INSERT INTO locations_1 VALUES (‘Hamburg’, ‘DE’);

INSERT INTO locations_1 VALUES (‘Vienna’, ‘AT’);

INSERT INTO locations_1 VALUES (‘Copenhagen’, ‘DK’);

COMMIT;

 

The each distinct country code, a new partition is created automatically. After the INSERT statements, four partitions are available for table LOCATIONS_1: The initial partition P_SWITZERLAND and three new partitions that were generated in the background. Like with INTERVAL partitioning, the partition names are system-generated.
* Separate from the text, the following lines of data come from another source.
Relaxed surfaces of AlNi5Ge3 (P63/mcm)

Miller indices refer to the conventional cell with roughly a = 7.0 Å, c = 5.1 Å. A slab's termination, or an adsorbate's site, needn't be the most stable one. Unless it was free, the lattice is the bulk crystal's, which may come from another functional.

A (10-10) slab (4 Al, 12 Ge and 20 Ni atoms), relaxed in r2SCAN with the first 12 atoms held:
36
Lattice="5.1436 0 0 0 6.9902 0 0 0 24.404" pbc="T T F"
Ni 1.286 1.075 11.037
Ni 3.858 5.915 11.037
Ni 0 3.495 11.193
Ni 2.572 3.495 11.193
Ge 3.858 1.262 11.36
Ge 1.286 5.729 11.36
Ge 1.286 2.233 13.044
Ge 3.858 4.757 13.044
Ni 0 0 13.211
Ni 2.572 0 13.211
Ni 3.858 2.42 13.366
Ni 1.286 4.57 13.366
Ge 3.858 1.526 6.832
Ge 1.286 5.464 6.832
Ni 1.286 0.877 7.127
Ni 3.858 6.113 7.127
Ni 0 3.495 7.452
Ni 2.572 3.495 7.452
Al 0 0 9.019
Al 2.572 0 9.019
Ge 1.286 2.459 9.129
Ge 3.858 4.531 9.129
Ni 3.858 2.134 9.277
Ni 1.286 4.856 9.277
Ni 1.286 1.361 15.127
Ni 3.858 5.629 15.127
Ge 3.858 1.036 15.275
Ge 1.286 5.954 15.275
Al 0 3.495 15.385
Al 2.572 3.495 15.385
Ni 0 0 16.952
Ni 2.572 0 16.952
Ni 3.858 2.618 17.277
Ni 1.286 4.372 17.277
Ge 1.286 1.969 17.572
Ge 3.858 5.021 17.572

A (11-22) slab (10 Al, 30 Ge and 50 Ni atoms), relaxed in r2SCAN with the first 24 atoms held:
90
Lattice="8.6786 0 0 0 12.1073 0 0 0 23.1852" pbc="T T F"
Ni 4.443 4.191 9.92
Ni 4.443 7.916 9.92
Ge 0.021 6.054 9.981
Ge 2.794 0 11.133
Ni 7.051 1.862 11.194
Ni 7.051 10.245 11.194
Ge 2.561 3.869 11.305
Ge 2.561 8.239 11.305
Ni 6.833 6.054 11.354
Al 0 0 11.593
Ni 4.339 2.018 11.593
Ni 0 4.036 11.593
Al 4.339 6.054 11.593
Ni 0 8.072 11.593
Ni 4.339 10.089 11.593
Ni 1.845 6.054 11.831
Ge 6.118 3.869 11.881
Ge 6.118 8.239 11.881
Ni 1.628 1.862 11.991
Ni 1.628 10.245 11.991
Ge 5.884 0 12.052
Ge 8.658 6.054 13.204
Ni 4.235 4.191 13.266
Ni 4.235 7.916 13.266
Ge 8.376 0 6.901
Ge 8.14 3.875 7.129
Ge 8.14 8.232 7.129
Ge 2.252 0 7.218
Al 5.735 0 7.224
Al 1.388 6.054 7.181
Ni 3.763 6.054 7.331
Ni 3.9 1.501 7.496
Ge 3.112 3.745 7.488
Ge 3.112 8.363 7.488
Ni 3.9 10.606 7.496
Ni 1.206 2.12 7.594
Ni 1.206 9.988 7.594
Ni 5.559 3.964 7.673
Ni 5.559 8.143 7.673
Ni 7.769 6.054 7.8
Ni 7.319 1.876 7.957
Ni 7.319 10.231 7.957
Ge 5.646 6.054 8.83
Ni 1.218 4.25 9.019
Ni 1.218 7.857 9.019
Ge 5.366 2.166 9.219
Ge 5.366 9.942 9.219
Ni 1.077 0 9.346
Al 7.18 0 9.495
Al 2.811 6.054 9.477
Ni 7.179 4.092 9.577
Ni 7.179 8.016 9.577
Ni 4.647 0 9.749
Ni 2.72 2.095 9.67
Ni 2.72 10.012 9.67
Ge 0.253 2.234 9.799
Ge 0.253 9.873 9.799
Ni 4.032 0 13.436
Ge 8.426 2.234 13.386
Ge 8.426 9.873 13.386
Ni 5.959 2.095 13.515
Ni 5.959 10.012 13.515
Ni 1.5 4.092 13.608
Ni 1.5 8.016 13.608
Al 1.499 0 13.69
Al 5.867 6.054 13.709
Ni 7.601 0 13.839
Ge 3.312 2.166 13.966
Ge 3.312 9.942 13.966
Ni 7.461 4.25 14.166
Ni 7.461 7.857 14.166
Ge 3.032 6.054 14.355
Ni 1.36 1.876 15.228
Ni 1.36 10.231 15.228
Ni 0.91 6.054 15.385
Ni 3.12 3.964 15.512
Ni 3.12 8.143 15.512
Ni 7.473 2.12 15.591
Ni 7.473 9.988 15.591
Ni 4.779 1.501 15.69
Ge 5.566 3.745 15.697
Ge 5.566 8.363 15.697
Ni 4.779 10.606 15.69
Ni 4.915 6.054 15.854
Al 2.944 0 15.961
Ge 6.427 0 15.967
Al 7.29 6.054 16.004
Ge 0.538 3.875 16.056
Ge 0.538 8.232 16.056
Ge 0.302 0 16.284

A (0001) slab (4 Al, 12 Ge and 20 Ni atoms), relaxed in r2SCAN with the first 15 atoms held:
36
Lattice="6.9902 0 0 -3.4951 6.0537 0 0 0 24.2672" pbc="T T F"
Ni 2.15 0 10.848
Ge 4.467 0 10.848
Ni -1.075 1.862 10.848
Ge 1.262 2.185 10.848
Ge -2.233 3.869 10.848
Ni 2.42 4.191 10.848
Al 0 0 12.134
Ni 3.495 2.018 12.134
Ni 0 4.036 12.134
Ge 2.523 0 13.419
Ni 4.84 0 13.419
Ni 1.075 1.862 13.419
Ge -1.262 2.185 13.419
Ge 2.233 3.869 13.419
Ni -2.42 4.191 13.419
Al 0 0 7.065
Ge 2.473 0 8.206
Ge -1.236 2.142 8.206
Ge 2.259 3.912 8.206
Ni 4.802 0 8.427
Ni 1.094 1.895 8.427
Ni -2.401 4.159 8.427
Ni 3.495 2.018 9.524
Ni 0 4.036 9.524
Al 0 0 9.607
Ni 3.495 2.018 14.534
Ni 0 4.036 14.534
Al 0 0 14.952
Ni 2.286 0 15.802
Ni -1.143 1.98 15.802
Ni 2.352 4.074 15.802
Ge 4.627 0 16.375
Ge 1.182 2.047 16.375
Ge -2.313 4.007 16.375
Ni 3.495 2.018 16.869
Ni 0 4.036 16.869

A (10-11) slab (6 Al, 18 Ge and 30 Ni atoms), relaxed in r2SCAN with the first 20 atoms held:
54
Lattice="6.9902 0 0 3.4951 7.9437 0 0 0 25.5209" pbc="T T F"
Ni 6.99 4.741 10.691
Ge 1.262 2.498 10.91
Ni 5.915 2.252 11.119
Al 0 0 11.345
Ni 4.57 5.692 11.571
Ge 9.224 5.446 11.78
Ni 3.495 3.203 11.998
Ni 2.15 0.833 12.325
Ge 4.467 0.833 12.325
Ni 6.99 6.406 12.651
Ge 5.729 4.163 12.87
Ni 8.065 3.917 13.079
Al 6.99 1.665 13.305
Ni 9.41 7.357 13.53
Ge 4.757 7.111 13.74
Ni 3.495 4.868 13.958
Ge 2.523 2.498 14.285
Ni 4.84 2.498 14.285
Ni 3.495 0.127 14.611
Ge 8.252 5.828 14.829
Al 3.06 4.835 7.014
Ge 4.483 7.149 6.966
Ni 9.163 6.947 7.604
Ge 1.867 2.16 8.033
Ni 3.961 2.976 8.004
Ni 5.344 5.102 7.952
Ge 7.614 5.371 8.259
Ni 6.408 7.639 8.29
Ge 5.174 1.107 8.417
Ni 6.773 3.105 8.791
Ni 0.368 0.624 8.989
Al 3.705 6.225 9.325
Ni 2.289 4.23 9.651
Ge 4.73 3.867 9.95
Ni 3.458 1.493 10.123
Ni 8.465 7.107 10.063
Ge 6.086 7.158 10.506
Al 6.805 3.461 15.319
Ni 1.042 1.129 15.437
Ni 5.931 5.892 15.451
Ni 3.389 6.611 15.798
Ge 5.624 0.921 15.902
Ni 1.993 3.973 15.939
Ge 4.348 4.237 16.226
Ni 3.459 1.896 16.504
Ni 7.99 7.099 16.912
Ge 5.791 7.787 17.064
Ni 5.876 2.863 17.412
Ni 7.061 0.33 17.649
Al 7.339 4.884 17.701
Ni 4.973 5.766 17.814
Ge 1.264 2.375 17.858
Ni 2.958 3.958 18.123
Ge 9.683 6.221 18.361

Column HIGH_VALUE in the data dictionary view shows what country is stored in which partition:

 

SELECT table_name, partition_name, high_value

  FROM user_tab_partitions

 WHERE table_name = ‘LOCATIONS_1’

 ORDER BY table_name, partition_position;

 

TABLE_NAME           PARTITION_NAME  HIGH_VALUE

——————–——————– —————————— ———-———-

LOCATIONS_1          P_SWITZERLAND   ‘CH’      

LOCATIONS_1          SYS_P3833       ‘DE’      
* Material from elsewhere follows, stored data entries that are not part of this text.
Relaxed point defects in Sn2WO5 (P21/c)

Each is one defect in a periodic cell, named by the atoms that it adds and removes. Nearby atoms may have rearranged, and its site needn't be the most stable one. Unless it was free, the lattice is the bulk crystal's, which may come from another functional.

One interstitial H atom (HO80Sn32W16, charge +1), loosely relaxed in r2SCAN+rVV10:
129
Lattice="4.3439 0 -9.6803 0 13.6506 0 11.5424 0 9.6133" pbc="T T T"
Sn 4.353 2.006 -8.636
O 6.374 10.128 -7.589
Sn 6.553 12.264 -7.482
O 4.458 3.228 -6.878
Sn 4.571 5.451 -6.789
O 5.858 7.681 -6.785
O 8.332 12.101 -6.339
O 3.848 0.799 -6.073
W 6.07 9.185 -5.897
O 4.293 9.796 -5.695
O 6.349 5.199 -5.643
O 7.921 9.294 -5.467
Sn 8.2 1.999 -5.28
W 4.091 2.291 -5.218
O 2.332 2.945 -4.994
O 6.324 11.226 -5.049
O 5.947 2.412 -4.714
O 9.942 10.704 -4.741
W 8.177 11.348 -4.523
Sn 4.084 11.636 -4.49
O 4.361 4.349 -4.293
O 7.988 3.829 -4.063
O 5.934 8.434 -4.113
W 6.219 4.445 -3.857
Sn 2.154 4.783 -3.803
Sn 10.084 4.786 -3.839
O 8.396 12.843 -3.671
O 3.948 1.544 -3.407
O 6.448 5.955 -2.978
Sn 7.703 8.158 -2.933
O 7.801 10.406 -2.872
Sn 4.37 8.214 -2.664
O 4.2 10.352 -2.742
O 12.151 10.365 -2.742
Sn 12.304 8.216 -2.641
Sn 5.733 1.378 -2.266
O 5.904 3.517 -2.17
O 10.235 3.586 -2.068
Sn 2.396 1.341 -1.959
Sn 10.304 1.341 -2.007
O 2.287 3.576 -2.038
O 11.496 12.786 -1.963
O 3.69 12.803 -1.937
O 14.1 8.321 -1.45
O 6.132 8.371 -1.498
O 1.678 6.008 -1.227
O 9.657 6.02 -1.247
W 3.897 11.295 -1.055
W 11.743 11.291 -1.069
Sn 7.906 11.623 -1.11
O 2.111 10.697 -0.865
O 10.013 10.663 -0.865
O 4.18 1.618 -0.801
O 12.096 1.58 -0.836
O 5.745 11.167 -0.631
O 13.67 11.156 -0.649
Sn 13.994 4.702 -0.479
W 1.924 4.513 -0.382
W 9.874 4.516 -0.413
Sn 6.029 4.824 -0.441
O 12.075 9.291 -0.255
O 0.16 3.841 -0.167
O 8.116 3.882 -0.183
O 4.128 9.254 -0.182
O 15.7 9.873 0.031
O 3.776 4.4 0.12
O 11.738 4.356 0.097
O 7.753 9.759 0.095
W 13.932 9.332 0.22
Sn 1.912 8.859 0.348
W 5.989 9.113 0.322
Sn 9.78 8.82 0.38
O 10.13 2.449 0.531
O 2.195 2.46 0.561
O 13.762 2.938 0.724
H 14.181 6.843 0.651
O 3.767 12.038 0.729
O 11.702 12.035 0.706
O 5.821 3 0.781
W 11.978 2.34 0.938
Sn 7.904 2.032 1.006
W 4.056 2.368 0.982
O 6.217 7.615 1.163
O 14.191 7.688 1.15
O 1.771 5.258 1.432
O 9.746 5.266 1.407
O 12.243 0.83 1.831
O 4.299 0.862 1.864
O 13.618 10.019 1.938
Sn 5.545 12.314 1.905
Sn 13.454 12.432 1.899
O 5.645 10.058 1.974
O 9.96 10.117 2.095
Sn 10.127 12.249 2.207
O 11.681 3.269 2.639
Sn 3.557 5.438 2.573
Sn 11.519 5.406 2.552
O 3.734 3.3 2.668
O 8.073 3.233 2.776
Sn 8.167 5.471 2.832
O 9.417 7.684 2.908
O 11.931 12.107 3.322
O 7.46 0.801 3.573
Sn 13.752 8.826 3.728
Sn 5.782 8.857 3.747
W 9.66 9.183 3.8
O 9.953 5.206 4.012
O 7.893 9.804 4.006
O 11.521 9.276 4.2
Sn 11.814 1.993 4.387
W 7.687 2.294 4.428
O 5.933 2.947 4.647
O 9.94 11.223 4.608
O 13.551 10.673 4.883
O 9.544 2.414 4.964
W 11.797 11.312 5.127
Sn 7.661 11.645 5.183
O 7.961 4.35 5.364
O 11.584 3.824 5.584
O 9.537 8.441 5.593
W 9.814 4.443 5.776
O 12.052 12.795 6.003
O 7.529 1.534 6.238
O 10.045 5.932 6.696
Sn 11.317 8.118 6.746
O 11.422 10.38 6.782
Sn 9.31 1.358 7.37
O 9.498 3.494 7.488
Sn 11.627 11.677 8.472

One interstitial H atom (HO80Sn32W16, charge -1), loosely relaxed in r2SCAN+rVV10:
129
Lattice="4.3439 0 -9.6803 0 13.6506 0 11.5424 0 9.6133" pbc="T T T"
Sn 4.324 2.048 -8.667
O 6.365 10.133 -7.566
Sn 6.547 12.267 -7.464
O 4.459 3.221 -6.894
Sn 4.575 5.452 -6.772
O 5.824 7.699 -6.758
O 8.328 12.106 -6.326
O 3.888 0.778 -6.082
W 6.058 9.199 -5.869
O 6.352 5.166 -5.652
O 4.287 9.819 -5.67
O 7.915 9.301 -5.457
Sn 8.238 2 -5.257
W 4.13 2.274 -5.232
O 2.362 2.917 -4.99
O 6.325 11.236 -5.025
O 5.979 2.377 -4.759
O 9.942 10.705 -4.741
W 8.18 11.343 -4.507
Sn 4.062 11.641 -4.454
O 4.384 4.317 -4.301
O 8.015 3.826 -4.07
O 5.931 8.443 -4.091
W 6.236 4.418 -3.825
Sn 2.149 4.744 -3.803
Sn 10.132 4.783 -3.807
O 8.41 12.839 -3.657
O 3.974 1.522 -3.413
O 6.471 5.959 -3.006
Sn 7.708 8.123 -2.931
O 7.821 10.401 -2.859
O 12.145 10.343 -2.764
Sn 12.319 8.204 -2.687
O 4.195 10.337 -2.727
Sn 4.379 8.195 -2.621
Sn 5.732 1.362 -2.234
O 5.93 3.476 -2.209
Sn 2.39 1.36 -1.991
Sn 10.349 1.374 -1.96
O 2.338 3.588 -2.011
O 10.267 3.598 -2.026
O 11.601 12.78 -1.957
O 3.623 12.769 -1.928
O 6.164 8.38 -1.488
O 14.091 8.37 -1.531
O 1.749 6.025 -1.212
O 9.595 6.023 -1.215
W 11.831 11.278 -1.069
Sn 7.958 11.621 -1.102
W 3.876 11.271 -1.037
O 10.06 10.67 -0.868
O 4.149 1.593 -0.81
O 12.125 1.627 -0.796
O 2.111 10.643 -0.831
O 13.691 11.176 -0.654
O 5.737 11.187 -0.626
Sn 13.994 4.817 -0.464
W 1.957 4.53 -0.354
W 9.837 4.525 -0.37
Sn 6.08 4.906 -0.323
O 8.111 3.8 -0.249
O 4.154 9.244 -0.188
O 12.093 9.248 -0.216
O 0.186 3.9 -0.142
O 7.768 9.795 0.104
O 15.71 9.764 0.06
O 3.805 4.396 0.189
O 11.689 4.424 0.169
W 6.008 9.147 0.327
W 13.946 9.125 0.29
Sn 1.89 8.823 0.391
Sn 9.833 8.842 0.356
O 2.193 2.478 0.568
O 10.14 2.459 0.566
O 5.817 2.928 0.726
O 3.756 12.027 0.745
O 11.712 12.043 0.71
O 13.762 3.006 0.774
Sn 7.914 2.05 1.046
W 4.056 2.356 0.978
W 11.995 2.384 0.992
O 14.175 7.632 1.14
O 6.244 7.653 1.174
H 6.76 5.171 1.431
O 1.791 5.289 1.448
O 9.613 5.243 1.452
O 4.276 0.837 1.856
O 12.245 0.865 1.856
O 13.594 10.07 1.944
Sn 5.532 12.339 1.91
Sn 13.491 12.328 1.875
O 5.642 10.083 1.978
O 9.972 10.163 2.071
Sn 10.16 12.292 2.179
Sn 11.437 5.447 2.518
Sn 3.565 5.418 2.617
O 3.777 3.278 2.682
O 11.686 3.304 2.681
O 8.029 3.265 2.829
O 9.444 7.732 2.833
Sn 7.997 5.501 2.897
O 11.94 12.106 3.321
O 7.516 0.798 3.617
Sn 5.791 8.868 3.744
Sn 13.732 8.859 3.708
W 9.663 9.209 3.759
O 7.89 9.826 3.969
O 10.02 5.173 4.083
O 11.518 9.301 4.183
Sn 11.832 1.991 4.417
W 7.729 2.294 4.474
O 9.929 11.243 4.621
O 5.964 2.938 4.71
O 13.542 10.693 4.907
O 9.582 2.408 4.964
W 11.781 11.343 5.136
Sn 7.668 11.649 5.188
O 8.001 4.314 5.471
O 9.532 8.42 5.533
O 11.64 3.743 5.69
W 9.86 4.449 5.801
O 12.019 12.834 5.992
O 7.573 1.538 6.284
O 10.099 5.943 6.725
Sn 11.302 8.125 6.709
O 11.414 10.395 6.782
Sn 9.351 1.395 7.441
O 9.562 3.494 7.541
Sn 11.555 11.603 8.548

One interstitial H atom (HO80Sn32W16, atomic moments summing to 0.9 μB), loosely relaxed in r2SCAN+rVV10:
129
Lattice="4.3439 0 -9.6803 0 13.6506 0 11.5424 0 9.6133" pbc="T T T"
Sn 4.342 1.999 -8.634
O 6.374 10.127 -7.59
Sn 6.553 12.261 -7.496
O 4.465 3.225 -6.876
Sn 4.569 5.457 -6.784
O 5.843 7.68 -6.782
O 8.327 12.1 -6.347
O 3.875 0.792 -6.068
W 6.063 9.188 -5.899
O 4.294 9.802 -5.686
O 6.35 5.201 -5.639
O 7.914 9.293 -5.465
Sn 8.214 2 -5.278
W 4.103 2.286 -5.216
O 6.32 11.227 -5.052
O 2.341 2.93 -4.994
O 9.931 10.7 -4.756
O 5.959 2.412 -4.708
W 8.172 11.345 -4.53
Sn 4.061 11.636 -4.489
O 4.365 4.343 -4.29
O 7.992 3.829 -4.059
O 5.93 8.432 -4.113
W 6.222 4.443 -3.855
Sn 2.144 4.772 -3.801
Sn 10.093 4.79 -3.834
O 8.401 12.843 -3.683
O 3.958 1.54 -3.403
O 6.452 5.95 -2.973
Sn 7.703 8.169 -2.937
O 7.802 10.41 -2.875
O 12.11 10.354 -2.777
Sn 4.362 8.208 -2.675
O 4.196 10.346 -2.746
Sn 12.32 8.219 -2.629
Sn 5.739 1.373 -2.258
O 5.906 3.514 -2.166
O 10.234 3.581 -2.068
Sn 2.405 1.326 -1.956
Sn 10.311 1.32 -2.004
O 2.294 3.566 -2.034
O 11.522 12.806 -1.974
O 3.694 12.799 -1.938
O 14.096 8.316 -1.507
O 6.131 8.368 -1.504
O 9.645 6.015 -1.25
O 1.685 5.999 -1.229
W 3.901 11.287 -1.057
W 11.788 11.31 -1.076
Sn 7.957 11.606 -1.1
O 2.117 10.694 -0.863
O 10.017 10.663 -0.868
O 4.187 1.613 -0.795
O 12.096 1.585 -0.835
O 13.658 11.205 -0.698
O 5.746 11.163 -0.631
Sn 13.995 4.709 -0.493
W 1.926 4.506 -0.38
W 9.874 4.514 -0.414
Sn 6.038 4.824 -0.44
O 0.165 3.834 -0.167
O 8.114 3.878 -0.182
O 4.13 9.257 -0.186
O 12.08 9.316 -0.235
O 15.717 9.881 0.043
O 3.78 4.399 0.126
O 11.736 4.367 0.09
O 7.753 9.753 0.088
Sn 9.821 8.84 0.345
Sn 1.875 8.859 0.343
W 5.988 9.112 0.312
W 13.934 9.331 0.257
O 10.127 2.45 0.534
O 2.198 2.455 0.563
O 13.765 2.937 0.726
H 14.212 6.868 0.675
O 3.77 12.041 0.726
O 11.681 12.047 0.716
O 5.822 3.003 0.785
W 11.979 2.347 0.943
Sn 7.912 2.034 1.011
W 4.057 2.369 0.986
O 6.208 7.613 1.157
O 14.197 7.688 1.217
O 1.769 5.256 1.432
O 9.744 5.264 1.406
O 12.223 0.848 1.842
O 4.304 0.868 1.872
Sn 5.549 12.297 1.903
Sn 13.455 12.337 1.903
O 5.646 10.056 1.971
O 13.592 10.08 2.025
O 9.951 10.119 2.083
Sn 10.115 12.25 2.185
Sn 11.517 5.419 2.549
O 11.687 3.284 2.639
Sn 3.552 5.44 2.573
O 3.734 3.302 2.673
O 8.071 3.241 2.777
Sn 8.182 5.497 2.838
O 9.419 7.676 2.891
O 11.901 12.123 3.328
O 7.448 0.81 3.568
Sn 13.737 8.824 3.73
Sn 5.791 8.856 3.743
W 9.656 9.18 3.788
O 9.96 5.203 4.017
O 7.881 9.8 3.985
O 11.508 9.297 4.189
Sn 11.821 1.981 4.369
W 7.689 2.299 4.424
O 5.934 2.956 4.647
O 9.92 11.212 4.618
O 13.537 10.695 4.896
O 9.545 2.403 4.95
W 11.78 11.332 5.129
Sn 7.656 11.632 5.183
O 7.966 4.346 5.372
O 11.593 3.8 5.584
O 9.529 8.418 5.558
W 9.824 4.426 5.778
O 12.023 12.823 5.992
O 7.528 1.539 6.236
O 10.07 5.9 6.708
Sn 11.293 8.142 6.761
O 11.412 10.401 6.785
Sn 9.304 1.333 7.375
O 9.504 3.471 7.484
Sn 11.607 11.669 8.497

One interstitial H atom (HO80Sn32W16, charge +1), loosely relaxed in HSE06:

LOCATIONS_1          SYS_P3834       ‘AT’      

LOCATIONS_1          SYS_P3835       ‘DK’      

 

Exactly what I expected and what is documented everywhere. This works perfectly for the usual data types like VARCHAR2, DATE, NUMBER, etc. But unfortunately, the demo table I wanted to use for my example contains a CHAR column to store the country codes.
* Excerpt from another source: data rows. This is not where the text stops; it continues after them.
Ru 32.285 17.646 5.251
Ru 27.352 17.714 5.319
Ru 27.079 9.216 5.417
Ru 29.739 9.16 5.414
Ru 32.398 9.162 5.415
Ru 35.058 9.225 5.419
Ru 37.71 9.332 5.424
Ru 29.771 13.42 5.368
Ru 32.38 13.421 5.373
Ru 27.157 13.479 5.38
Ru 34.991 13.498 5.391
Ru 24.552 13.616 5.397
Ru 37.597 13.627 5.406
Ru 40.205 13.773 5.422
Ru 34.777 17.759 5.361
Ru 24.813 17.92 5.391
Ru 37.342 17.936 5.411
Ru 22.194 18.075 5.422
Ru 39.978 18.075 5.427
Ru 0.769 18.208 5.436
Ru 26.887 0.741 5.484
Ru 29.659 0.667 5.494
Ru 32.442 0.672 5.489
Ru 35.212 0.753 5.479
Ru 37.992 0.873 5.461
Ru 34.045 22.025 5.514
Ru 25.366 22.137 5.495
Ru 36.863 22.156 5.491
Ru 39.653 22.294 5.456
Ru 28.216 22.045 5.551
Ru 31.128 21.958 5.614
Ru 28.506 15.549 6.126
Ru 31.073 15.531 6.115
Ru 33.638 15.568 6.147
Ru 28.439 11.307 6.182
Ru 31.071 11.278 6.179
Ru 33.707 11.316 6.188
Ru 25.808 11.401 6.193
Ru 36.338 11.412 6.199
Ru 38.961 11.546 6.21
Ru 25.932 15.68 6.166
Ru 36.214 15.701 6.184
Ru 23.346 15.847 6.195
Ru 38.808 15.857 6.203
Ru 41.424 16 6.214
Ru 23.773 20.128 6.231
Ru 38.436 20.133 6.226
Ru 41.16 20.262 6.216
Ru 24.082 24.306 6.234
Ru 38.153 24.314 6.23
Ru 32.871 19.894 6.327
Ru 26.62 20.011 6.255
Ru 35.627 20.016 6.259
Ru 29.711 24.062 6.3
Ru 32.547 24.09 6.275
Ru 26.881 24.171 6.262
Ru 35.354 24.178 6.257
Ru 29.382 19.905 6.374
Ru 28.6 17.655 7.628
Ru 31.043 17.697 7.564
Ru 28.409 9.182 7.746
Ru 31.068 9.152 7.745
Ru 33.729 9.184 7.748
Ru 28.463 13.442 7.705
Ru 31.076 13.407 7.696
Ru 25.852 13.538 7.716
Ru 33.683 13.452 7.711
Ru 36.294 13.558 7.728
Ru 23.251 13.693 7.738
Ru 38.899 13.702 7.745
Ru 33.523 17.663 7.676
Ru 26.089 17.82 7.686
Ru 36.048 17.852 7.725
Ru 23.509 18.002 7.743
Ru 28.271 0.695 7.816
Ru 31.053 0.659 7.823
Ru 33.823 0.707 7.817
Ru 36.602 0.81 7.799
Ru 36.385 9.274 7.752
Ru 41.51 13.846 7.759
Ru 38.658 18.006 7.752
Ru 41.304 18.142 7.764
Ru 23.966 22.216 7.808
Ru 38.267 22.227 7.796
Ru 41.033 22.362 7.78
Ru 29.693 21.929 7.929
Ru 32.608 21.986 7.871
Ru 26.782 22.079 7.853
Ru 35.449 22.082 7.851
Ru 29.797 15.533 8.441
Ru 32.407 7.039 8.539
Ru 27.122 11.344 8.519
Ru 29.756 11.29 8.51
Ru 32.389 11.285 8.512
Ru 35.023 11.363 8.522
Ru 24.495 11.465 8.53
Ru 37.65 11.476 8.535
Ru 40.269 11.617 8.547
Ru 32.344 15.534 8.471
Ru 27.214 15.594 8.476
Ru 34.923 15.626 8.5
Ru 24.642 15.765 8.512
Ru 37.507 15.782 8.526
Ru 22.045 15.927 8.535
Ru 40.112 15.929 8.541
Ru 0.869 16.07 8.548
Ru 0.652 20.328 8.543
Ru 27.953 19.92 8.649
Ru 34.175 19.957 8.63
Ru 25.187 20.064 8.568
Ru 37.065 20.07 8.562
Ru 22.402 20.2 8.552
Ru 39.795 20.197 8.551
Ru 28.305 24.089 8.612
Ru 31.132 24.074 8.608
Ru 33.949 24.113 8.607
Ru 25.483 24.233 8.581
Ru 36.756 24.244 8.571
Ru 39.545 24.385 8.552
Ru 31.412 19.876 8.741
Ru 29.85 17.639 9.917
Ni 32.298 17.611 9.94
Ru 29.771 13.408 10.03
Ru 32.38 13.418 10.033
Ru 27.157 13.483 10.042
Ru 27.359 17.706 9.977
Ru 34.741 17.757 10.009
Ru 27.08 9.217 10.078
Ru 29.738 9.157 10.075
Ru 32.399 9.168 10.075
Ru 35.059 9.222 10.08
Ru 37.71 9.332 10.085
Ru 34.993 13.493 10.052
Ru 24.551 13.612 10.057
Ru 37.596 13.63 10.067
Ru 40.205 13.774 10.082
Ru 24.805 17.913 10.051
Ru 37.329 17.938 10.065
Ru 22.195 18.077 10.083
Ru 39.977 18.076 10.091
Ru 0.767 18.208 10.096
Ru 36.871 22.156 10.14
Ru 39.649 22.293 10.121
Ru 28.239 21.973 10.221
Ru 31.157 21.997 10.222
Ru 34.004 22.007 10.223
Ru 25.374 22.142 10.161
Ru 26.547 19.969 10.937
Ru 35.684 19.996 10.907
Ru 23.795 20.131 10.887
Ru 38.42 20.132 10.887
Ru 41.162 20.263 10.877
Ru 29.71 24.085 10.934
Ru 26.894 24.151 10.923
Ru 35.352 24.173 10.912
Ru 24.083 24.305 10.897
Ru 38.151 24.315 10.892
Ru 32.54 24.077 10.952
Ru 29.83 19.926 11.053
Ru 32.566 19.879 11.057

And Now the Same with CHAR…

What do you expect if the partition key has data type CHAR instead of VARCHAR2? Probably the same thing I expected: It works in the same way. Since the ISO-2 county code has always two characters, there will be no issue with trailing blanks. So, let’s create a new table LOCATIONS_2 with a CHAR column for the partition key.

 

CREATE TABLE locations_2 (city_name VARCHAR2(10) NOT NULL

                         ,country_code CHAR(2) NOT NULL)

PARTITION BY LIST (country_code) AUTOMATIC

  (PARTITION p_switzerland VALUES (‘CH’));

 

I insert the same data into this table, and Auto-List Partitioning creates three new partitions.

 

INSERT INTO locations_2 VALUES (‘Zurich’, ‘CH’);

INSERT INTO locations_2 VALUES (‘Bern’, ‘CH’);

INSERT INTO locations_2 VALUES (‘Basel’, ‘CH’);

INSERT INTO locations_2 VALUES (‘Stuttgart’, ‘DE’);

INSERT INTO locations_2 VALUES (‘Hamburg’, ‘DE’);

INSERT INTO locations_2 VALUES (‘Vienna’, ‘AT’);

INSERT INTO locations_2 VALUES (‘Copenhagen’, ‘DK’);

COMMIT;

 

When I did this for my demo case, I checked the partitions with the data dictionary view USER_TAB_PARTITIONS – and was surprised about the result:

 

SELECT table_name, partition_name, high_value

  FROM user_tab_partitions

 WHERE table_name = ‘LOCATIONS_2’

ORDER BY table_name, partition_position;

 

TABLE_NAME           PARTITION_NAME  HIGH_VALUE

——————–——————– —————————— ———-———-

LOCATIONS_2          P_SWITZERLAND   ‘CH’      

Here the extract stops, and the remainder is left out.